Skip to main content

Phase 1 – Deterministic Runtime

Phase 1 extends FleetForge's execution core so operators can treat agent runs like deterministic, observable jobs rather than best-effort tasks. The key additions are:

  • Execution controls – every step may now include an execution block in the step spec with runtime semantics:
    • max_attempts counts deterministic retries before the scheduler marks a step failed.
    • retry_backoff_ms + retry_backoff_factor drive exponential back-off; retries are parked by setting not_before on the step row.
    • deadline_ms lets the scheduler fail a step if it cannot start before a deadline.
    • compensation.step references a secondary step to queue automatically when the primary step reaches a terminal failure.
    • cost_hint.{tokens,usd} seed budget reservations and the new back-pressure gates.
  • Back-pressureSchedulerConfig accepts max_inflight_tokens / max_inflight_cost caps.
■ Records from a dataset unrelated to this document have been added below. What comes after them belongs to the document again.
DFT results

Y2BiO2 [I4/mmm], Zr substituting for Y, 1 in 10 by GGA-PBEsol -> electronic density of states near the Fermi level (within about 0.4 eV) 0.135 states/eV per atom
Computed values

| Crystal | Symmetry | Method | Result |
|---|---|---|---|
| ZrThAs2 | R-3m | DFT-r2SCAN | shear modulus 52 GPa; Young's modulus 135 GPa |
| CaIrIn4 | Pmma | DFT-r2SCAN | volume 23 Å³/atom |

Calculated properties

formula	space group	case	method	result
IrCoNiSi6	I4mm, #107	-	DFT-PBEsol	D(E) averaged from about 0.2 eV below to about 0.2 eV above EF 0.284 states/eV per atom
Li2CdPb	P-6m2, #187	-	SCAN	D(E) averaged from about 0.2 eV below to about 0.2 eV above EF 0.450 states/eV per atom; average Fermi velocity 9.080 10⁵ m/s
Ta4OsFe2Ir	R-3m, #166	-	DFT (r2SCAN)	D(E) averaged from about 0.2 eV below to about 0.2 eV above EF 0.619 states/eV per atom; electron spin polarization in an energy window around EF 37.42 %; largest local spin magnetic moment μ_spin 2.136 μB
NbWS4	Cm, #8	(100) in-plane biaxial strain of +2.4%	r2SCAN+rVV10	D(E) averaged from about 0.2 eV below to about 0.2 eV above EF 0.390 states/eV per atom
B2 nickel monoaluminide	-	P = 12 GPa	PBE+D2	D(E) averaged from about 0.2 eV below to about 0.2 eV above EF 0.386 states/eV per atom; average Fermi velocity 7.664 10⁵ m/s
Co2PtPd	Cmmm, #65	-	DFT-PBEsol	D(E) averaged from about 0.2 eV below to about 0.2 eV above EF 1.227 states/eV per atom; average Fermi velocity 3.062 10⁵ m/s; electron spin polarization in an energy window around EF -71.21 %; largest local spin magnetic moment μ_spin 2.002 μB
η-AuSn4	Ccce, #68	+1% biaxial strain parallel to (001), zero out-of-plane strain	WC	D(E) averaged from about 0.2 eV below to about 0.2 eV above EF 0.469 states/eV per atom
Hg2Cd	I4/mmm, #139	-	rVV10	D(E) averaged from about 0.2 eV below to about 0.2 eV above EF 0.296 states/eV per atom; average Fermi velocity 11.00 10⁵ m/s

First-principles data

We ran r²SCAN on SnAu₆Pd (Amm2) and found that its calculated band gap is 0.0 eV. We ran r²SCAN on SnAg₅Ca₆ (Immm) and found that its D(EF) is 0.54 per eV per atom. We ran r²SCAN+rVV10 on BiCuBaAs (P4/nmm) and found that its optical reflectivity R at 450 nm is 34 %, its optical reflectivity R at 550 nm is 39 %, its optical reflectivity R at 633 nm is 56 % and its optical reflectivity R at 650 nm is 60 %. When Sn₂WTi₈ (Immm) is calculated with r²SCAN, the Ti 3d projected DOS at the Fermi level (states/eV per Ti atom) is 0.86, the W 5d projected DOS at the Fermi level (states/eV per W atom) is 0.20, the Sn 5s projected DOS at the Fermi level (states/eV per Sn atom) is 0.008 and the Sn 5p projected DOS at the Fermi level (states/eV per Sn atom) is 0.098. We ran r²SCAN on the 189Os Mössbauer spectrum of Fr3Os2O8 (R-3m) and found that its Os IS (vs. 189Ir source) is -2.01 mm/s. We ran r²SCAN on NbRuNa₂O₆ (P2₁/c) and found that its plasma frequency is 0.33 eV, its vF,rms is 1.52 ×10⁵ m/s, its figure of merit ρ0λ is 859 ×10⁻¹⁶ Ω m², its ωp,min is 0.03 eV, its largest principal value of ωp is 0.42 eV and its electrical resistivity times electron mean free path (ρ·λ) for transport along the best axis is 561 ×10⁻¹⁶ Ω m². When VCdF₆ (P1̄) is calculated with r²SCAN+U, the NN V–F separation is 1.84 Å and the NN Cd–F separation is 2.20 Å. We ran HSE on C3H9Cl4SSb (C2/c) and found that its calculated band gap is 3.8 eV.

Calculated properties

compound  symmetry  case  functional  total (electronic + ionic) dielectric constant passed to AMSET  effective phonon energy for polar optical scattering [meV]
Cu2CdSiSe4  I-42m, No. 121  temperature: 600, bands: hse06, carriers: electrons, doping: 19  phonons at Γ and the response to a field (r2SCAN+rVV10)  11.0  22
KH  Fm-3m  -  phonons at Γ and the response to a field (r2SCAN)  7.1  99
LiCuIn2Te4  I-4  -  phonons at Γ and the response to a field (r2SCAN)  11.2  20
CuMg2GaTe4  I-42m, No. 121  -  phonons at Γ and the response to a field (r2SCAN)  9.6  30
CdInSbTe  Pmn2_1, No. 31  temperature: 600, bands: hse06, carriers: electrons, doping: 19  phonons at Γ and the response to a field (r2SCAN+rVV10)  13.4  20
Zn8TeSe7  F-43m  -  phonons at Γ and the response to a field (r2SCAN)  9.7  30
chalcopyrite copper aluminum disulfide  -  temperature: 600, carriers: electrons, doping: 19  phonons at Γ and the response to a field (r2SCAN+rVV10)  7.9  54
Ag2MgSiSe4  Pc, No. 7  temperature: 600, bands: hse06, carriers: electrons, doping: 19  phonons at Γ and the response to a field (r2SCAN)  8.5  25
ZnInGaTe4  I-4  -  phonons at Γ and the response to a field (r2SCAN+rVV10)  11.8  22
ScSb3Te6  R-3m, No. 166  temperature: 900, carriers: electrons, doping: 19  phonons at Γ and the response to a field (r2SCAN+rVV10)  55.0  16
chalcopyrite silver aluminium sulfide  -  -  phonons at Γ and the response to a field (r2SCAN)  7.6  42
CuAu-ordered GaAlAs2  P-4m2  -  phonons at Γ and the response to a field (r2SCAN+rVV10)  11.6  40
BeSiAsP  Cc, No. 9  -  phonons at Γ and the response to a field (r2SCAN)  10.3  59
KCuSe  P6_3/mmc, No. 194  -  phonons at Γ and the response to a field (r2SCAN+rVV10)  9.1  23
CdGeO3 (cadmium metagermanate)  C2/c, No. 15  -  phonons at Γ and the response to a field (r2SCAN)  9.6  49
MgCd3Se4  I-42m  -  phonons at Γ and the response to a field (r2SCAN+rVV10)  8.8  26
Bi2Se2S  Pnma  -  phonons at Γ and the response to a field (r2SCAN+rVV10)  68.6  20
CuZn2AlTe4  I-42m, No. 121  -  phonons at Γ and the response to a field (r2SCAN)  10.4  26
Zn3SeS2  Fdd2, No. 43  -  phonons at Γ and the response to a field (r2SCAN+rVV10)  8.7  39
AgZn2GaS4  I-4, No. 82  temperature: 600, bands: hse06, carriers: holes, doping: 19  phonons at Γ and the response to a field (r2SCAN+rVV10)  8.7  40
SrSbO2Cl  Cmcm  -  phonons at Γ and the response to a field (r2SCAN+rVV10)  10.8  42
RuAsTe  P21/c  -  phonons at Γ and the response to a field (r2SCAN+rVV10)  25.4  33
Rb2Sn2O3  R-3m, No. 166  -  phonons at Γ and the response to a field (r2SCAN+rVV10)  8.7  38
LaCdAsO  P4/nmm, No. 129  temperature: 300, bands: hse06, carriers: holes, doping: 19  phonons at Γ and the response to a field (r2SCAN)  27.1  32
ordered In0.875Al0.125As  F-43m, No. 216  -  phonons at Γ and the response to a field (r2SCAN+rVV10)  14.7  29
kesterite Ag2ZnGeS4  I-4  -  phonons at Γ and the response to a field (r2SCAN)  9.2  34
MgIn2GeN4  I-42m, No. 121  -  phonons at Γ and the response to a field (r2SCAN+rVV10)  10.6  75
BiSc(BO3)2  R-3, No. 148  -  phonons at Γ and the response to a field (r2SCAN+rVV10)  19.0  53
Ca2BiF  Cmcm, No. 63  temperature: 900, bands: hse06, carriers: electrons, doping: 19  phonons at Γ and the response to a field (r2SCAN)  17.8  27
rock-salt lithium chloride  Fm-3m, No. 225  -  phonons at Γ and the response to a field (r2SCAN)  12.3  50
Bi2Si3O9  P63/m  -  phonons at Γ and the response to a field (r2SCAN)  9.8  54
KSb3O4Cl2  Amm2, No. 38  -  phonons at Γ and the response to a field (r2SCAN+rVV10)  28.6  38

{"compound": "NbW", "space_group": "#227", "system": "(111) slab, 7.4 Å thick film", "method": "DFT-r2SCAN", "work function Φ [eV]": 3.43}
{"compound": "VCr", "space_group": "#65", "system": "(010) slab, 10.4 Å thick film", "method": "DFT-PBEsol", "work function Φ [eV]": 4.93}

Simulation summary

- C14H8Mn2N12W [P-1, no. 2]: r2SCAN+rVV10 elastic tensor component C44 7.8 GPa, elastic tensor component C55 13.5 GPa, elastic tensor component C66 8.4 GPa, elastic tensor component C14 -3.0 GPa, elastic tensor component C15 -3.0 GPa, elastic tensor component C16 2.8 GPa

DFT results

ZrFeRhGa in F-43m by DFT-r2SCAN (remark: doubtful: the gap is so narrow that the bands may be crossed or inverted) → calculated bandgap 0.03 eV
TiWSi4 in F222 by PET-OMat-S (machine-learned potential) (remark: without LO-TO splitting) → highest phonon wavenumber at q = 0 (without LO–TO splitting) 444 cm-1
GeF₄ in I4̄3m, under 1 GPa pressure by rVV10 → volume 14.5 Å3/atom; vs experiment: GeF4 (I-43m) at ambient pressure: volume 16.50 Å³/atom (diffraction)
Pb7HgTe8 in Pmmm by DFT-HSE06 → calculated bandgap 0.45 eV
BaRh2GeAs in I4mm, +3% biaxial strain in the (001) plane by DFT-PBEsol → lowest zone-center optical phonon frequency (negative if imaginary) 81.95 cm-1
Ti₂Pd₂Cu₂InAl in P4̄m2 by optB88-vdW → DOS within ~0.2 eV of E_F 0.532 states/eV per atom
BaMg₂Ag₄ in I4/mmm by vdW-DF2 (remark: doubtful) → DOS within ~0.2 eV of E_F 0.364 states/eV per atom
NbAu₂ in P6/mmm, under 4 GPa pressure by DFT-HSE06 → lowest zone-center optical phonon frequency (negative if imaginary) 55.90 cm-1
MgZn in Cmcm by DFT-HSE06 → DOS within ~0.2 eV of E_F 0.291 states/eV per atom, avg. Fermi velocity v_F 10.38 10⁵ m/s
MoAgCu₂ in Pmm2 by DFT-r2SCAN → volume 14.1 Å3/atom
NiAs-type NbS, +1% [11̄00] uniaxial strain by DFT-HSE06 → lowest zone-center optical phonon frequency (negative if imaginary) 149.7 cm-1
Ba₄AsBiO in I4mm by PET-OMAD-S (machine-learned potential) → G_VRH 15.40 GPa, modulus of elasticity (Hill average) 39.88 GPa, second-order elastic constant C11 47.25 GPa, second-order elastic constant C12 28.95 GPa, second-order elastic constant C13 19.77 GPa, second-order elastic constant C33 60.07 GPa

Compound & Symmetry & Theory & Remark & Result \\
\hline
Ti$_4$YLa$_4$N$_{10}$ & I4/mmm & r2SCAN meta-GGA & - & theoretical density 6.03 g/cm^3; signed distance to the hull of all other phases (positive above) 26 meV per atom; E$_{coh}$ 6.27 eV atom⁻¹; D(E$_F$) 0.22 per eV per atom \\
Y4InN5 & I4/mmm & r2SCAN meta-GGA & - & total magnetic moment per atom 0.00 Bohr magnetons per atom \\
Re$_3$La$_2$O$_9$ & P-3c1 & HSE06 hybrid DFT & - & enthalpy of formation -2.19 eV atom⁻¹ \\
ZrAg4As3 & Cm & r²SCAN+rVV10 & - & theoretical density 8.27 g/cm^3; signed distance to the hull of all other phases (positive above) 45 meV per atom; E$_{coh}$ 3.81 eV atom⁻¹; D(E$_F$) 0.20 per eV per atom \\
In$_3$Te$_4$I & C2 & r²SCAN+rVV10 & - & incompressibility 20 GPa \\
LaAu2InO4 & P-1 & r2SCAN meta-GGA & - & enthalpy of formation -1.75 eV atom⁻¹ \\
BaAgNiMn3F11 & R3c & r2SCAN meta-GGA & - & volume 13.3 Å³ per atom \\
CrW$_4$ & R-3m & r2SCAN meta-GGA & - & volume 15.1 Å³ per atom \\
MnCoNaRbSe$_3$ & P-1 & r2SCAN meta-GGA & the magnetic order is undecided & total magnetic moment per atom 0.07 Bohr magnetons per atom \\
V4CrRh & Cmmm & r2SCAN meta-GGA & - & theoretical density 7.65 g/cm^3; E$_{coh}$ 4.81 eV atom⁻¹; D(E$_F$) 0.572 per eV per atom \\
RhNbGe & Pnma & r2SCAN meta-GGA & - & theoretical density 9.66 g/cm^3; signed distance to the hull of all other phases (positive above) -109 meV per atom; E$_{coh}$ 5.92 eV atom⁻¹; D(E$_F$) 0.20 per eV per atom \\
AgFe$_2$Ge & P-3 & r2SCAN meta-GGA & - & highest magnetic moment on any atom 2.73 μB; absolute value of the spin polarization at E$_F$ 1 % \\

Calculated properties

Task: estimate the r2SCAN+D3(BJ)-ATM+SOC result for SrAgTaS4 (space group P2_1/m).
Answer: E_form -1.30 eV per atom

Task: estimate the r2SCAN+D3(BJ) result for a sheet of PtSSe (space group R-3m) (1 layer).
Answer: E_form -0.36 eV per atom

Q: What does r2SCAN+D3(BJ) give for HfTiPd4Al2 (space group P-6m2)?
A: The E_form is -0.77 eV per atom.

Q: What does PBEsol give for Si4As3NO2 (space group P1)?
A: The E_form is -0.86 eV per atom.

Q: What does HSE06 give for Ti2VC2 (space group C2/m) (remark: doubtful: it includes the strain energy of another functional's geometry)?
A: The E_form is -0.81 eV per atom.

Q: What does r2SCAN give for Nb6Mo5Pt (space group Immm)?
A: The E_form is -0.24 eV per atom.

Task: estimate the LDA result for Sb2SSe2 (space group R-3m).
Answer: E_form -0.34 eV per atom

Task: estimate the SevenNet-l3i5 (machine-learned potential) result for Mg3Y3RhPd2 (space group P-62m).
Answer: E_form -0.68 eV per atom

Q: What does PBEsol give for Au2AgIn2 (space group Pmmn)?
A: The E_form is -0.15 eV per atom.

Task: estimate the HSE06 result for TiTaMo4 (space group Cmmm) (remark: doubtful: it includes the strain energy of another functional's geometry).
Answer: E_form -0.17 eV per atom

Task: estimate the MACE-MPA-0 (machine-learned potential) result for ZrTa3Al2C2 (space group P3m1).
Answer: E_form -0.59 eV per atom

Task: estimate the HSE06 result for FeZn (space group P4/mmm) (remark: doubtful: it includes the strain energy of another functional's geometry).
Answer: E_form 0.05 eV per atom

Q: What does r2SCAN+D3(BJ) give for Ba2Mg6In (space group C2/m)?
A: The E_form is -0.13 eV per atom.

Q: What does HSE06 give for Fr2WOCl5 (space group I4mm) (remark: doubtful: it includes the strain energy of another functional's geometry)?
A: The E_form is -1.63 eV per atom.

Q: What does r2SCAN give for BiSbGe2O7 (space group C2)?
A: The E_form is -1.59 eV per atom.

Q: What does HSE06 give for YScMn2CSi2 (space group Cm) (remark: doubtful: it includes the strain energy of another functional's geometry)?
A: The E_form is -0.34 eV per atom.

Task: estimate the r2SCAN result for NiRu2Cu2Al5 (space group Cm).
Answer: E_form -0.37 eV per atom

Task: estimate the WC result for NaMg2AlS4 (space group I-42m) (remark: doubtful: it includes the strain energy of another functional's geometry).
Answer: E_form -1.33 eV per atom

Q: What does rev-vdW-DF2 give for V4Al5 (space group I4/mmm) (remark: doubtful: it includes the strain energy of another functional's geometry)?
A: The E_form is -0.17 eV per atom.

Q: What does r2SCAN+SOC give for Cu3AgZn2Sn2S8 (space group P1)?
A: The E_form is -0.52 eV per atom.

Q: What does r2SCAN+rVV10 give for osmium disilicide (OsSi2) (space group Cmce)?
A: The E_form is -0.48 eV per atom.
When it is measured, the formation enthalpy is -114.7 kJ/mol, or -0.3963 eV/atom.

Task: estimate the r2SCAN+D3(BJ) result for Bi2Sb3GaTe9 (space group Cm).
Answer: E_form -0.18 eV per atom

Q: What does MACE-MPA-0 (machine-learned potential) give for SrCaPd2P2 (space group Pmm2)?
A: The E_form is -1.02 eV per atom.

Task: estimate the PBEsol result for SrCaAu2Sn2 (space group P-3m1).
Answer: E_form -0.75 eV per atom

DFT results

We ran GGA-PBEsol on TiSnSi2O8 (#156) (remark: doubtful) and found that its directional harmonic mean hole mass ⟨1/mh*⟩⁻¹ is 1.694 m_e.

| formula | space group | functional | magnetic moment per atom [μB per atom] |
|---|---|---|---|
| tetragonal Mn5FeCo2As2 | P42/mmc | DFT-r2SCAN | 0.0 |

Computed values

When VSi2I6 in C2/m, monoclinic is calculated with PBEsol+SOC, the net magnetic moment μ is 0.33 μB per atom. When CoCu2In2 in P3m1, trigonal (P = 4 GPa) is calculated with BLYP (remark: doubtful), the net magnetic moment μ is 0.09 μB per atom. We ran hybrid DFT (HSE06) on LaFe2Al in R-3m, rhombohedral and found that its net magnetic moment μ is 1.22 μB per atom. When Nb3CoAl3Ga2 in P-62m, hexagonal (at the lattice parameters of Nb3CoAl3Si2) is calculated with DFT (LDA), the net magnetic moment μ is 0.00 μB per atom.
## Hg4CdSe5 (I-4m2)
r2SCAN+rVV10 results
volume: 28.9 Å³/atom

## Cl1 H2 La1 Se2 (P21/m, monoclinic)
r2SCAN results
volume: 21.6 Å³/atom

## Ta1 V14 W1 (Cmmm, orthorhombic)
r2SCAN results
volume: 13.9 Å³/atom

## Cs2PuB2O7 (C2/c)
r2SCAN results
volume: 17.4 Å³/atom

## Sr2MnRh3Ge4 (P-4m2)
r2SCAN results
volume: 19.1 Å³/atom

## Ca2 Pt2 Y1 (P4/mbm, tetragonal)
r2SCAN results
volume: 24.3 Å³/atom

## F6 Mg1 Ni1 Pd1 (P42nm, tetragonal)
r2SCAN+U results
volume: 12.0 Å³/atom

## Ga1 Hf1 Ti1 Zn1 (I-4m2, tetragonal)
r2SCAN results
volume: 16.7 Å³/atom

## Ca1 Cl6 K1 U1 (P-31c, trigonal)
r2SCAN+U results
volume: 33.0 Å³/atom

## Na2BSO4F3 (P-1)
r2SCAN results
volume: 11.8 Å³/atom

## Br6 Rb2 W1 (C2/m, monoclinic)
r2SCAN+U+rVV10 results
volume: 31.9 Å³/atom
expt.: Br6 Rb2 W1 (Fm-3m): volume = 32.06 Å³/atom (diffraction)

## Fr1 Na2 Se4 Ta1 (I-42m, tetragonal)
r2SCAN+rVV10 results
volume: 33.1 Å³/atom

Calculated properties

formula & method & hole barrier from Ca$_3$WO$_6$ into SrTiO$_3$ [eV] & electron barrier from SrTiO$_3$ into Ca$_3$WO$_6$ [eV] \\
\hline
Ca$_3$WO$_6$(001) on top of SrTiO$_3$(110), fit 2 & r2SCAN+rVV10 with HSE06 band edges & -1.20 & 0.0832 \\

Calculated properties

Crystal & System & Method & Remark & Initial-state O 1s core-level shift (CLS) from the mean O binding energy in the defect-free film [eV] & O 1s binding energy shift in the initial-state approximation, relative to the same atom without the defect [eV] \\
\hline
low-density amorphous structure of InGaZnO$_{4}$ at 5.24 grams per cubic centimetre & O atom (bonded to 1 In, 1 Ga and 1 Zn; 2.98 Å from the defect) at an O vacancy holding one H (charge -1; as H on metal; the missing O was bonded to 1 In, 1 Ga and 1 Zn; nearest metals In at 1.5 Å, Ga at 1.7 Å, Zn at 1.9 Å, Zn at 3.4 Å and Zn at 3.4 Å) & r2SCAN & not checked against measurements; a learned potential made the glass; metals trap two of the electrons, and in HSE06 such forms are almost never as stable as charge +1; without the cell's charged background, about 0.2 eV higher per unit of positive charge; with the core hole its sign may differ & 0.14 & 0.22 \\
compound	case	functional	remark	shortest bond length Pt-Pt [Å]	longest bond length Pt-Pt [Å]	bond length Pt-Ru (to the adsorbate) [Å]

When new work would exceed a cap the scheduler defers the step with a step_deferred outbox event instead of over-committing workers.
  • Checkpoint/restoreStepExecutionResult::with_checkpoint persists arbitrary JSON snapshots. Steps expose the last checkpoint via QueuedStep.checkpoint, and the execution context receives it through StepCtx.
  • Cost ledger – every attempt (success, failure, retry scheduling, compensation) is recorded in step_cost_ledger. The ledger captures reserved vs. actual token and cost usage for downstream billing or auditing pipelines.
  • Compensation scheduling – when a step defines a compensation target the scheduler flips the target to queued with pending_dependencies = 0 after the final failure and marks compensation_scheduled = true on the origin step.

See the Step schema (source api/schemas/step.json) for the extended specification and core/storage/migrations/0012_execution_controls.sql for the backing storage changes.